Comparative techno-economic and environmental analysis of a relocatable solar power tower for low to medium temperature industrial process heat supply

The primary objective of this study is to promote the adoption of solar power tower (SPT) technology in low to medium-temperature industrial process heat (IPH) applications and compare it with other heat generation alternatives. Through comprehensive techno-economic and environmental analyses, a proposed relocatable SPT-based IPH plant (PR-SPT-IPH), with a capacity of 1 MW_th, is thoroughly evaluated against traditional concentrating solar-thermal power (CSP) technologies like parabolic trough collectors (PTC) and linear Fresnel reflectors (LFR), as well as natural gas (NG) and photovoltaic (PV)-based IPH systems.

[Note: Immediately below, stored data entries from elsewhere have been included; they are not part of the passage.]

DFT results

compound & space group & case & method & remark & substitutional energy [eV] \\
\hline
tetragonal YAu$_{2}$Si$_{2}$ & I4/mmm, No. 139 & germanium dopant on a silicon site, on 1 of 10 sublattice sites & r2SCAN meta-GGA & - & 0.2 \\
tetragonal Hf$_{3}$Si$_{2}$ & P4/mbm, No. 127 & bismuth dopant on a silicon site, on 1 of 12 sublattice sites & r²SCAN+rVV10 & - & 2.4 \\
Sc5InN6 & P2/m & Mg substituting for Sc (site 3 of 3), 1 in 10 & PET-OMat-S (machine-learned potential) & - & 3.1 \\
triclinic In$_{4}$Al$_{3}$P$_{6}$Sb & P1, No. 1 & germanium dopant on a phosphorus site (site 1 of 6), on 1 of 12 sublattice sites & DFT (PBEsol) & - & 1.6 \\
tetragonal BaNiRuGe$_{2}$ & I$\bar{4}$m2, No. 119 & iron dopant on a ruthenium site, on 1 of 5 sublattice sites & HSE06 hybrid DFT & - & 2.2 \\
Cd2Zn5Te7 & P1 & Al substituting for Zn (site 2 of 5), 1 in 10 & DFT (PBEsol) & doubtful & 1.0 \\
monoclinic Sn$_{5}$Ge$_{8}$Si & Cm, No. 8 & indium dopant on a tin site (site 2 of 5), on 1 of 15 sublattice sites & vdW-DF3-opt2 & - & 0.3 \\
Ni5AuCu2In4 & P3m1 & Ag substituting for Cu (next to 3 Au, 5 In and 6 Ni), 1 in 6 & HSE06 hybrid DFT & doubtful: it includes the strain energy of another functional's geometry & 0.3 \\
Mg3Cd3Se5Te & P3m1 & P substituting for Se (site 5 of 5), 1 in 20 & r²SCAN+D4 & - & 3.0 \\
tetragonal ordered Sn$_{0.1}$Si$_{0.9}$ & I$\bar{4}$, No. 82 & gallium dopant on a tin site, on 1 of 4 sublattice sites & MACE-MPA-0 (machine-learned potential) & - & -0.1 \\
monoclinic Ag$_{4}$Al$_{5}$ & C2/m, No. 12 & palladium dopant on a silver site (next to 5 Ag and 7 Al), on 1 of 12 sublattice sites & DFT-LDA & doubtful: it includes the strain energy of another functional's geometry & -1.6 \\
TaW3S7Te & P1 & Br substituting for S (site 3 of 7), 1 in 14 & rVV10 & - & 0.2 \\
gamma-Ba$_{4}$Ta$_{2}$O$_{9}$ & P6$_{3}$/m, No. 176 & lead dopant on a tantalum site, on 1 of 4 sublattice sites & DFT-LDA & doubtful: it includes the strain energy of another functional's geometry & 9.9 \\
A15 Nb$_{3}$Ir & - & magnesium dopant on an iridium site, on 1 of 8 sublattice sites & HSE06 hybrid DFT & - & 3.6 \\
hexagonal Ti$_{5}$Ge$_{3}$ & P6$_{3}$/mcm, No. 193 & platinum dopant on a titanium site (8-fold site), on 1 of 20 sublattice sites & r2SCAN meta-GGA & - & 1.0 \\
Sc2S3 & R-3 & Zr substituting for Sc (site 1 of 3), 1 in 12 & HSE06 hybrid DFT & - & 1.3 \\
tetragonal Y$_{2}$PdGa & P4/mmm, No. 123 & germanium dopant on a gallium site, on 1 of 8 sublattice sites & r²SCAN+SOC & doubtful: it includes the strain energy of another functional's geometry & -0.3 \\
monoclinic Na$_{2}$TlInS$_{4}$ & P2/m, No. 10 & arsenic dopant on a sulfur site (next to 2 In, 3 Na and 1 Tl), on 1 of 16 sublattice sites & HSE06 hybrid DFT & - & 2.6 \\
tetragonal YHfZn$_{2}$ & P4/mmm, No. 123 & lithium dopant on a zinc site, on 1 of 16 sublattice sites & GAM & doubtful: it includes the strain energy of another functional's geometry & 1.1 \\
tetragonal Co$_{4}$GaSe$_{8}$ & I$\bar{4}$m2, No. 119 & tellurium dopant on a selenium site (4-fold site), on 1 of 16 sublattice sites & DFT (PBEsol) & - & 0.5 \\
cubic Mn$_{2}$RhGa & F$\bar{4}$3m, No. 216 & tin dopant on a gallium site, on 1 of 8 sublattice sites & PET-OMat-S (machine-learned potential) & not the ground state & 0.7 \\
lisiguangite (CuPtBiS$_{3}$) & - & chlorine dopant on a sulfur site (next to 1 Cu and 2 Pt), on 1 of 24 sublattice sites & MACE-MPA-0+D3(BJ) (machine-learned potential) & - & 0.2 \\
hexagonal YTlSSe & P6$_{3}$mc, No. 186 & phosphorus dopant on a selenium site, on 1 of 8 sublattice sites & SevenNet-l3i5 (machine-learned potential) & - & 1.9 \\
VRu2Si & P4/mmm & Cr substituting for V, 1 in 8 & r²SCAN+rVV10 & - & 0.3 \\
Ba3V2O8 & R-3m & Ti substituting for V, 1 in 4 & HSE06 hybrid DFT & doubtful: it includes the strain energy of another functional's geometry & 2.4 \\
trigonal ThSnI$_{6}$ & P$\bar{3}$1c, No. 163 & yttrium dopant on a thorium site, on 1 of 4 sublattice sites & DFT (PBEsol) & - & 0.7 \\
Zr2Si & I4/mcm & Al substituting for Zr, 1 in 16 & optB88-vdW & doubtful: it includes the strain energy of another functional's geometry & 1.3 \\
orthorhombic SrLa$_{3}$Ti$_{4}$O$_{12}$ & Pmm2, No. 25 & chlorine dopant on an oxygen site (site 2 of 6), on 1 of 24 sublattice sites & SevenNet-l3i5 (machine-learned potential) & - & 4.4 \\
tetragonal ordered Mg$_{0.25}$Cd$_{0.5}$Hg$_{0.25}$S & I$\bar{4}$2m, No. 121 & phosphorus dopant on a sulfur site, on 1 of 16 sublattice sites & PET-OMat-S (machine-learned potential) & - & 2.0 \\
NbS$_{2}$ & - & vanadium dopant on a niobium site in a sheet, on 1 of 12 sublattice sites & DFT-LDA & doubtful: it includes the strain energy of another functional's geometry & 0.5 \\
hexagonal V$_{2}$NAs & P6$_{3}$/mmc, No. 194 & niobium dopant on a vanadium site, on 1 of 16 sublattice sites & SG4 & - & 0.2 \\
rhombohedral La$_{3}$CoBi & R$\bar{3}$m, No. 166 & ruthenium dopant on a cobalt site, on 1 of 7 sublattice sites & DFT (PBEsol) & - & 0.0 \\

GFN1-xTB (tight binding) gives dhcp palladium (uniaxially strained by -0.8% along [11-20]) (remark: without LO-TO splitting) a top zone-centre optical mode of 189 cm-1.
r²SCAN gives Rb2GeF4Br2 in #139 ((100) plane strained biaxially by +2.25%, remaining dimensions unchanged) (remark: without LO-TO splitting) a top zone-centre optical mode of 578 cm-1.
r²SCAN predicts that Sr2La2O2Te3 in #12 (remark: without LO-TO splitting) has a top zone-centre optical mode of 527 cm-1.
r²SCAN predicts that manganese metastannate in #148 (in the MgSnO3 lattice) (remark: without LO-TO splitting) has a top zone-centre optical mode of 660 cm-1.
PBEsol predicts that cubic BaFeO3 (ε_biax = -1.2% in the (111) plane) (remark: without LO-TO splitting) has a top zone-centre optical mode of 472 cm-1.
PBEsol gives Fr2NaGaCl5F in I4mm (remark: without LO-TO splitting) a top zone-centre optical mode of 440 cm-1.
r²SCAN+D3(BJ) gives AgScSnO4 in #82 (remark: without LO-TO splitting) a top zone-centre optical mode of 756 cm-1.
SevenNet-0 (machine-learned potential) gives A15 V3As in Pm-3n (remark: without LO-TO splitting) a top zone-centre optical mode of 229 cm-1.
PBEsol+D3(BJ) predicts that GaAl3As2Sb2 in P3m1 (remark: without LO-TO splitting) has a top zone-centre optical mode of 370 cm-1.
Measurements on COS (R3m) find a highest zone-centre phonon of 2004 cm⁻¹ (film, 65 K, infrared transmission at normal incidence). MACE-MPA-0+D3(BJ) (machine-learned potential) predicts that COS in R3m (at 1.5 GPa) (remark: without LO-TO splitting) has a top zone-centre optical mode of 1996 cm-1.
PET-OMat-S (machine-learned potential) predicts that Y3Au2In in P4/mmm (+2% biaxial strain in the (100) plane, other dimensions held) (remark: without LO-TO splitting) has a top zone-centre optical mode of 146 cm-1.
PBEsol gives MgZrPtAg in #216 (remark: without LO-TO splitting) a top zone-centre optical mode of 258 cm-1.
PBEsol predicts that TaTiSi2C4 in #156 (remark: without LO-TO splitting) has a top zone-centre optical mode of 822 cm-1.
MACE-MPA-0+D3(BJ) (machine-learned potential) predicts that CsCuSe in #63 (ε = +2.4% along [100], all other strain components zero) (remark: without LO-TO splitting) has a top zone-centre optical mode of 322 cm-1.
PBEsol predicts that IrRhZnGa in #216 (remark: without LO-TO splitting) has a top zone-centre optical mode of 222 cm-1.
EAM (force field) gives Fe2CoPt3 in #10 (remark: without LO-TO splitting) a top zone-centre optical mode of 239 cm-1.
r²SCAN predicts that zirconium monogermanide in #63 (remark: without LO-TO splitting) has a top zone-centre optical mode of 250 cm-1.
SevenNet-l3i5 (machine-learned potential) gives La2Pt4ZnAg3 in C222 (remark: without LO-TO splitting) a top zone-centre optical mode of 172 cm-1.
r²SCAN predicts that Ag5Pd in #155 (in the Ag5In lattice) (remark: without LO-TO splitting) has a top zone-centre optical mode of 146 cm-1.
r²SCAN predicts that BaPdCdGa in #160 (uniaxially strained by -1% along [0001]) (remark: without LO-TO splitting) has a top zone-centre optical mode of 164 cm-1.
r²SCAN predicts that Sr2N2Cl in #15 (ε_biax = -1% in the (001) plane) (remark: without LO-TO splitting) has a top zone-centre optical mode of 1271 cm-1.
PET-MAD-S 1.6 (machine-learned potential) predicts that scandium monogermanide in #63 (ε_biax = +1.6% in the (001) plane) (remark: without LO-TO splitting) has a top zone-centre optical mode of 256 cm-1.
PBEsol predicts that Pb2Fe2OS2F2 in #139 (in the Ba2Fe2OS2F2 lattice) (remark: without LO-TO splitting) has a top zone-centre optical mode of 448 cm-1.
PBEsol predicts that MgLaPtAu in #160 (remark: without LO-TO splitting) has a top zone-centre optical mode of 285 cm-1.
rVV10 predicts that IO2F in Cc (+1% biaxial strain in the (010) plane) (remark: without LO-TO splitting) has a top zone-centre optical mode of 818 cm-1.
When GaSb (F-43m) is measured, the highest zone-centre phonon is 226 cm⁻¹ (by Raman scattering, on a bulk sample). PBEsol gives gallium antimonide in #136 (remark: without LO-TO splitting) a top zone-centre optical mode of 231 cm-1.
r²SCAN gives ε-Ag3Sn in Pmmn (+1.5% uniaxial strain along [010]) (remark: without LO-TO splitting) a top zone-centre optical mode of 153 cm-1.
In experiments on Cu2ZnSnS4 (I-4), the highest zone-centre phonon is 352 cm⁻¹ (single crystal, polarised Raman scattering). HSE12s gives copper zinc tin sulfide in #82 (remark: without LO-TO splitting) a top zone-centre optical mode of 360 cm-1.
LDA gives WSi in #129 (remark: without LO-TO splitting) a top zone-centre optical mode of 389 cm-1.
PET-OMat-S (machine-learned potential) gives HgSb2Te2Cl2 in #12 (remark: without LO-TO splitting) a top zone-centre optical mode of 175 cm-1.
PBEsol predicts that Ti3Ru in Cmcm (remark: without LO-TO splitting) has a top zone-centre optical mode of 308 cm-1.
r²SCAN predicts that ordered Cd0.125Hg0.5Zn0.375S in #156 (remark: without LO-TO splitting) has a top zone-centre optical mode of 332 cm-1.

First-principles data

Q: What does r2SCAN meta-GGA give for Sn on Ni's site in NiSi (Pnma) (remark: not checked against measurements)?
A: The defect formation energy of dissolved Sn, chemical potentials fixed by bulk Sn and bulk Ni is 4.48 eV.

Q: What does HSE06 on r2SCAN geometries give for an extra Cu atom in amorphous Ga2O3 (charge +2, Fermi level at mid-gap, mean over cells' lowest sites) (remark: not checked against measurements; a learned potential made the glass; the glass settled further in some cells)?
A: The solution energy referenced to the isolated Cu atom is -4.52 eV.

Task: estimate the PBE0-D3(BJ) on r2SCAN+rVV10 geometries result for one H2O molecule in amorphous SiOₓ with x = 1.75 (modelled as Si40O70) (at one cell's lowest site, centred 2.82 Å from the nearest atom of the undisturbed glass, closest contact H to O 2.11 Å) (remark: not checked against measurements; the glass is a bond-switching model).
Answer: solution energy (relative to the free gas, negative if bound) -0.53 eV

Q: What does optB86b-vdW on r2SCAN geometries give for aluminum substituting for cobalt in cobalt disilicide (CoSi₂) (Fm-3m) (remark: not checked against measurements)?
A: The defect formation energy of dissolved Al, chemical potentials fixed by bulk Al and bulk Co is 2.37 eV.

Q: What does PBEsol on r2SCAN geometries give for an added Ge atom in a-TaN (relaxed from the largest voids, mean over sites) (remark: not checked against measurements; a learned potential made the glass; the glass settled further at some sites)?
A: The E_sol vs. bulk Ge is 0.91 eV.

Task: estimate the PBEsol on rescaled r2SCAN geometries result for an interstitial helium atom in iridium (Ir) (Fm-3m) (most stable site, He taken from He gas) (remark: not checked against measurements).
Answer: solution energy E_sol excluding zero-point energy 6.53 eV and ΔE_sol (with r2SCAN ZPE correction) 6.64 eV

Q: What does rev-vdW-DF2 on r2SCAN+rVV10 geometries give for one Xe atom in P-doped amorphous SiO2 (PSG) with eight Si atoms for every P atom (simulation cell Si₃₂P₄O₇₄) (at one cell's lowest site, centred 3 Å from the nearest atom of the undisturbed glass, closest contact Xe to O 3.21 Å) (remark: not checked against measurements; the glass is a bond-switching model)?
A: The solution energy (relative to the free gas, negative if bound) is -0.11 eV.

Task: estimate the DD-PBE0 on r2SCAN geometries result for an extra Tl atom in OSG (SiCOH) in which one quarter of the bridges are CH₂ (charge +1, Fermi level at mid-gap, mean over cells' lowest sites) (remark: not checked against measurements; the glass is a bond-switching model).
Answer: solution energy referenced to the isolated Tl atom -1.56 eV

Task: estimate the PBEsol on r2SCAN geometries result for an added Ta atom in a-TaC (relaxed from the largest voids, mean over sites) (remark: not checked against measurements; a learned potential made the glass; the glass settled further at some sites).
Answer: E_sol vs. bulk Ta -1.38 eV

Q: What does PBEsol on rescaled r2SCAN geometries give for an interstitial hydrogen atom in trinickel silicide (Ni₃Si) (Pm-3m) (most stable site, H next to 6 Ni, H taken from H2 gas) (remark: not checked against measurements)?
A: The solution energy E_sol excluding zero-point energy is -0.32 eV and the ΔE_sol (with r2SCAN ZPE correction) is -0.26 eV.

Task: estimate the RPBE on r2SCAN geometries result for aluminum substituting for hafnium in hafnium mononitride (HfN) (Fm-3m) (rich limits set by the pure elements or spontaneous vacancies, ignoring other compounds) (remark: not checked against measurements).
Answer: heat of solution of bulk aluminum at the Hf-rich limit 1.62 eV and heat of solution of bulk aluminum at the N-rich limit 0.85 eV

Task: estimate the r2SCAN meta-GGA result for the bound vacancy–sulfur pair in metallic rhodium (Rh) (Fm-3m) (S next to 8 Rh, including the vacancy's formation, S taken from H2S with release of H2) (remark: not checked against measurements).
Answer: solution energy E_sol excluding zero-point energy 1.19 eV and ZPE-corrected solution energy 1.09 eV

Task: estimate the DD-PBE0 on r2SCAN geometries result for normal-density amorphous SiO₂ prepared by bond switching with a single Na interstitial (charge +1, Fermi level at mid-gap, mean over cells' lowest sites) (remark: not checked against measurements; the glass is a bond-switching model).
Answer: solution energy referenced to the isolated Na atom -3.40 eV

Q: What does PBE0-D3(BJ) on r2SCAN+rVV10 geometries give for one He atom in carbon-doped oxide (SiCOH) with two CH3 for every three Si (amorphous Si₂₇C₁₈O₄₅H₅₄ model) (at one cell's lowest site, centred 2.76 Å from the nearest atom of the undisturbed glass, closest contact He to H 2.78 Å) (remark: not checked against measurements; the glass is a bond-switching model)?
A: The solution energy (relative to the free gas, negative if bound) is -0.04 eV.

Q: What does PBEsol on r2SCAN geometries give for ruthenium substituting for molybdenum in moly disilicide (MoSi₂) (I4/mmm) (remark: not checked against measurements; may not be converged with the cell's size)?
A: The defect formation energy of dissolved Ru, chemical potentials fixed by bulk Ru and bulk Mo is 0.55 eV.

Task: estimate the PBEsol on r2SCAN geometries result for an added Hf atom in a-Ta₂N (relaxed from the largest voids, mean over sites) (remark: not checked against measurements; a learned potential made the glass; the glass settled further at some sites).
Answer: E_sol vs. bulk Hf -0.75 eV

{"compound": "MgFeIr₂", "space_group": "Fm3̄m, cubic", "method": "r²SCAN", "maximum atomic magnetic moment μ_max [Bohr magnetons]": 3.42, "saturation magnetization [T]": 0.88, "Fermi-level spin polarization magnitude [%]": 52, "lowest energy among non-FM spin configurations, referenced to FM [meV per magnetic atom]": 33}
{"compound": "FeCo₃Ga₂", "space_group": "P4/mmm, tetragonal", "method": "r²SCAN", "maximum atomic magnetic moment μ_max [Bohr magnetons]": 3.07, "saturation magnetization [T]": 0.87, "Fermi-level spin polarization magnitude [%]": 14, "lowest energy among non-FM spin configurations, referenced to FM [meV per magnetic atom]": 18}
{"compound": "CaCuO₂", "space_group": "P4/mmm, tetragonal", "method": "HSE06", "maximum atomic magnetic moment μ_max [Bohr magnetons]": 0.65, "saturation magnetization [T]": 0.00, "lab value": "ordered moment 0.51 μB (for Cu)"}
{"compound": "YNi₃", "space_group": "P4̄m2, tetragonal", "method": "r²SCAN", "maximum atomic magnetic moment μ_max [Bohr magnetons]": 0.61, "saturation magnetization [T]": 0.13, "Fermi-level spin polarization magnitude [%]": 43, "lowest energy among non-FM spin configurations, referenced to FM [meV per magnetic atom]": 49, "lab value": "YNi3 (R-3m): ordered moment 0.057 μB (for Ni, neutron diffraction), saturation moment per atom 0.04 μB"}
{"compound": "LiMnN", "space_group": "P4/mmm, tetragonal", "method": "r²SCAN", "maximum atomic magnetic moment μ_max [Bohr magnetons]": 2.89, "saturation magnetization [T]": 0.00, "Fermi-level spin polarization magnitude [%]": 0.00, "lowest energy among non-FM spin configurations, referenced to FM [meV per magnetic atom]": -239}
{"compound": "CrMoO₄", "space_group": "I4₁md, tetragonal", "method": "r2SCAN+U", "maximum atomic magnetic moment μ_max [Bohr magnetons]": 2.42, "saturation magnetization [T]": 0.73, "lowest energy among non-FM spin configurations, referenced to FM [meV per magnetic atom]": 18.2}
{"compound": "cubic strontium molybdenum trioxide", "space_group": "Pm3̄m, cubic", "method": "r²SCAN", "maximum atomic magnetic moment μ_max [Bohr magnetons]": 0.78, "saturation magnetization [T]": 0.00, "Fermi-level spin polarization magnitude [%]": 0.00, "lowest energy among non-FM spin configurations, referenced to FM [meV per magnetic atom]": -95.6}
{"compound": "copper(II) metasilicate", "space_group": "P4/mbm, tetragonal", "method": "r2SCAN+U+rVV10", "maximum atomic magnetic moment μ_max [Bohr magnetons]": 0.72, "saturation magnetization [T]": 0.00, "lowest energy among non-FM spin configurations, referenced to FM [meV per magnetic atom]": -4}
{"compound": "Ir₂FeAl", "space_group": "Fm3̄m, cubic", "method": "r²SCAN", "maximum atomic magnetic moment μ_max [Bohr magnetons]": 3.42, "saturation magnetization [T]": 0.98, "Fermi-level spin polarization magnitude [%]": 72, "lowest energy among non-FM spin configurations, referenced to FM [meV per magnetic atom]": 91}
{"compound": "Gd₁₆VSi₇O₄₀", "space_group": "P1, triclinic", "method": "r²SCAN", "remark": "the magnetic order is undecided", "maximum atomic magnetic moment μ_max [Bohr magnetons]": 6.87, "saturation magnetization [T]": 0.01, "lowest energy among non-FM spin configurations, referenced to FM [meV per magnetic atom]": -2}
{"compound": "MnCo", "space_group": "Pm3̄m, cubic", "method": "r²SCAN", "maximum atomic magnetic moment μ_max [Bohr magnetons]": 3.02, "saturation magnetization [T]": 2.05, "Fermi-level spin polarization magnitude [%]": 85, "lowest energy among non-FM spin configurations, referenced to FM [meV per magnetic atom]": 48}
{"compound": "trinickel diborate", "space_group": "Pnnm, orthorhombic", "method": "r2SCAN+U", "maximum atomic magnetic moment μ_max [Bohr magnetons]": 1.71, "saturation magnetization [T]": 0.00, "lowest energy among non-FM spin configurations, referenced to FM [meV per magnetic atom]": -5}
{"compound": "Ni₂Th₇O₁₂", "space_group": "Cmmm, orthorhombic", "method": "r²SCAN", "remark": "the magnetic order is undecided", "maximum atomic magnetic moment μ_max [Bohr magnetons]": 0.14, "saturation magnetization [T]": 0.00, "Fermi-level spin polarization magnitude [%]": 0.00, "lowest energy among non-FM spin configurations, referenced to FM [meV per magnetic atom]": -1}
{"compound": "Co8Mn7CrS16", "space_group": "P2", "method": "r²SCAN", "maximum atomic magnetic moment μ_max [Bohr magnetons]": 4.06, "saturation magnetization [T]": 0.28, "lowest energy among non-FM spin configurations, referenced to FM [meV per magnetic atom]": -232}
{"compound": "YWPd6", "space_group": "P4/mmm", "method": "r²SCAN", "maximum atomic magnetic moment μ_max [Bohr magnetons]": 0.82, "saturation magnetization [T]": 0.11, "Fermi-level spin polarization magnitude [%]": 82, "lowest energy among non-FM spin configurations, referenced to FM [meV per magnetic atom]": 8}
{"compound": "Mn₂Si", "space_group": "P4/nmm, tetragonal", "method": "r²SCAN", "maximum atomic magnetic moment μ_max [Bohr magnetons]": 3.50, "saturation magnetization [T]": 0.00, "Fermi-level spin polarization magnitude [%]": 0.00, "lowest energy among non-FM spin configurations, referenced to FM [meV per magnetic atom]": -241}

Crystal	Symmetry	Case	Method	Remark	Result	measured
monoclinic Cu4Na2S3	C2/m	P_{S}, 4i site at (0.03, 0, 0.77)	r2SCAN with HSE06 band edges	-	acceptor ionization energy (−1/0) 0.20 eV; acceptor level (−1/0) below Ec 0.58 eV	-
orthorhombic ordered InAs0.75P0.25(001) surface	Pmm2	terminated by In over AsP, from the bulk band edges	HSE	-	IP 4.62 eV	-
tetragonal Sn2HgMgAs4	I-4	Al_{Sn}, 2b position, fractional coordinates 0, 0, 0.5	r2SCAN+rVV10 with HSE06 band edges	-	acceptor ionization energy (−1/0) 0.01 eV; acceptor level (−1/0) below Ec 0.44 eV	-
rhombohedral CaBa2C6O6N6	R-3	H_{i}, at the defect's most favorable μ limit	r2SCAN with HSE06 band edges	-	defect formation energy at mid-gap 1.04 eV	-
MgCu2-type lanthanum dialuminide(100) surface	-	terminated by a half layer of Al over La	r²SCAN	-	perpendicular relaxation of the outermost aluminum atoms away from the slab's central plane -0.31 Å	-
orthorhombic In2BiS4(101) surface	Imma	terminated by In over In and 4 S	r2SCAN+rVV10	-	WF 5.18 eV	-
tetragonal Mn3Ge	I4/mmm	(101) surface, ending in Mn over Mn and Ge and, on the other side, ending in Mn over Ge	r²SCAN	-	surface energy γ̄ (mean of top and bottom surfaces) 1.75 J/m2; half the trace of the mean surface stress tensor (tensile positive) 0.6 N/m	-
Na3In2(PO4)3	C2/c	(100) surface, ending in O over 2 O, from the bulk band edges	r²SCAN	-	E_vac − E_CBM 3.82 eV	-
Cu2ZnSiSe4	Pmn21	Al on Zn's site, in the growth that favours it most	r2SCAN with HSE06 band edges	-	formation energy in the +1 charge state with the Fermi level at the valence band maximum 0.04 eV; formation energy in the 0 charge state with the Fermi level at the valence band maximum 1.69 eV; formation energy in the -1 charge state with the Fermi level at the valence band maximum 3.79 eV	-
β-germanium nitride	P6_3/m	-	r²SCAN	-	enthalpy of formation -0.16 eV per atom	Ge3N4 (phase not stated): formation enthalpy -65.3 kJ/mol (298 K)
Sr6YAl(BO3)6	R-3	La on Sr's site	r2SCAN with HSE06 band edges	further charges may be stable	ZPL position for hole capture by a center of charge -1 5.60 eV; reorganization energy for hole capture by the q = -1 defect 1.96 eV; avg. phonon energy (h⁺ capture at q = -1) 85 meV; lower bound on the Huang–Rhys factor S for hole capture in charge state -1 23.0; classical nonradiative hole-trapping barrier (defect charge -1 before capture) 1.69 eV; vertical emission energy for radiative hole capture by the -1 state 3.64 eV	-
zinc-blende CdS	F-43m	interstitial Ta	DD-RSH-CAM	further charges may be stable	double donor level (+1/+2) above Ev 2.19 eV; double donor level (+1/+2) below Ec 0.49 eV	-
RuAl0.733Hf0.267	Pm-3m	random substitutional alloy	r²SCAN	-	mean atomic volume 14.3 Å³/atom	-
tetragonal SnMgAg2S4	I-4	Sr_{Ag}, on the 2c site with fractional coordinates (0, 0.5, 0.25)	HSE	-	donor level (0/+1) above Ev 1.89 eV; donor ionization energy (0/+1) 0.04 eV	-
Nb6O	C2/m	(001) surface, ending in O over 2 Nb	r²SCAN	-	WF 4.29 eV	-
MgZn2BeO4	I-42m	(110) surface, ending in O over 2 Zn and, on the other side, ending in MgBeO2 over O	r²SCAN	-	surface energy γ̄ (mean of top and bottom surfaces) 1.30 J/m2; occupied surface-state energy relative to the VBM 0.33 eV; half the trace of the mean surface stress tensor (tensile positive) -0.4 N/m	-
Bi1.278In0.722Se3	R-3m	random alloy	r2SCAN+rVV10	-	enthalpy of formation -0.51 eV per atom	-
silicon-I	-	(Sb_{Si} + C_{i}) complex	HSE	-	total magnetisation (charge state +2) 1 μ_B; total magnetisation (charge state +1) 0 μ_B; total magnetisation (charge state 0) 1 μ_B; total magnetisation (charge state -1) 0 μ_B	-
monoclinic LiAuF4 (lithium tetrafluoroaurate)	C2/c	Eu_{Li}	r2SCAN with HSE06 band edges	-	number of unpaired electrons in the +2 charge state 6; number of unpaired electrons in the +1 charge state 7; number of unpaired electrons in the 0 charge state 8	-
baddeleyite-type hafnium oxide	-	(C_{O} + F_{i}) complex	HSE	C_O–F_i can rearrange into a lower defect	metastable triple acceptor level (−3/−2) above Ev 3.13 eV; metastable triple acceptor level (−3/−2) below Ec 2.56 eV	-
InSe3	P1	As on Se's site, site 1a at 0.98 0.73 0.35	r2SCAN+rVV10 with HSE06 band edges	further charges may be stable	number of unpaired electrons in the 0 charge state 1; number of unpaired electrons in the -1 charge state 0.00	-
orthorhombic PdZnSr2O5	Cmc2_1	Li_{Zn}	HSE	further charges may be stable	transition level (−1/+1) above Ev 0.76 eV; transition level (−1/+1) below Ec 1.15 eV	-
monoclinic Nb3Cs2O5Cl7(100) surface	C2/c	terminated by Cs over 3 Cl, from the bulk band edges	r2SCAN+rVV10	-	E_vac − E_CBM 3.92 eV	-
cubic RuVAs	F-43m	N_{As}, at the defect's most favorable μ limit	r2SCAN with HSE06 band edges	further charges may be stable	defect formation energy at mid-gap 5.50 eV	-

The techno-economic assessment of the PR-SPT-IPH is performed using an in-house developed MATLAB code, while the system advisor model (SAM) is used to simulate equivalent PTC-, LFR-, and PV-based IPH plants. The primary techno-economic assessment metric is the levelized cost of heat (LCOH), while the environmental analysis quantifies the avoided greenhouse gas (GHG) emissions and other pollutants resulting from NG combustion. The results show that the PR-SPT-IPH plant achieves the lowest LCOH of 2.42 cents/kWh_th, generating annual thermal energy of 5.62 GWh_th with a capacity factor of 48.27 %. With certain assumptions, this cost can be further reduced to 1.5 cents/kWh_th, meeting the U.S. Department of Energy targets. The PR-SPT-IPH plant could annually avoid emitting 1112 kg of CO₂, 54 kg of particulate matter, 1201.76 kg of NOx, and 5.08 kg of SO₂. It could also save annual external costs between $43,100.28 and $153,194.67, while the annually saved fuel cost could reach $151,632. The study indicates that the PR-SPT-IPH plant surpasses PTC-, LFR-, NG-, and PV-based IPH plants both technically and financially. With reduced capital costs and appropriate incentives, the PR-SPT-IPH plant emerges as an economically and environmentally viable choice for low to medium-temperature IPH applications.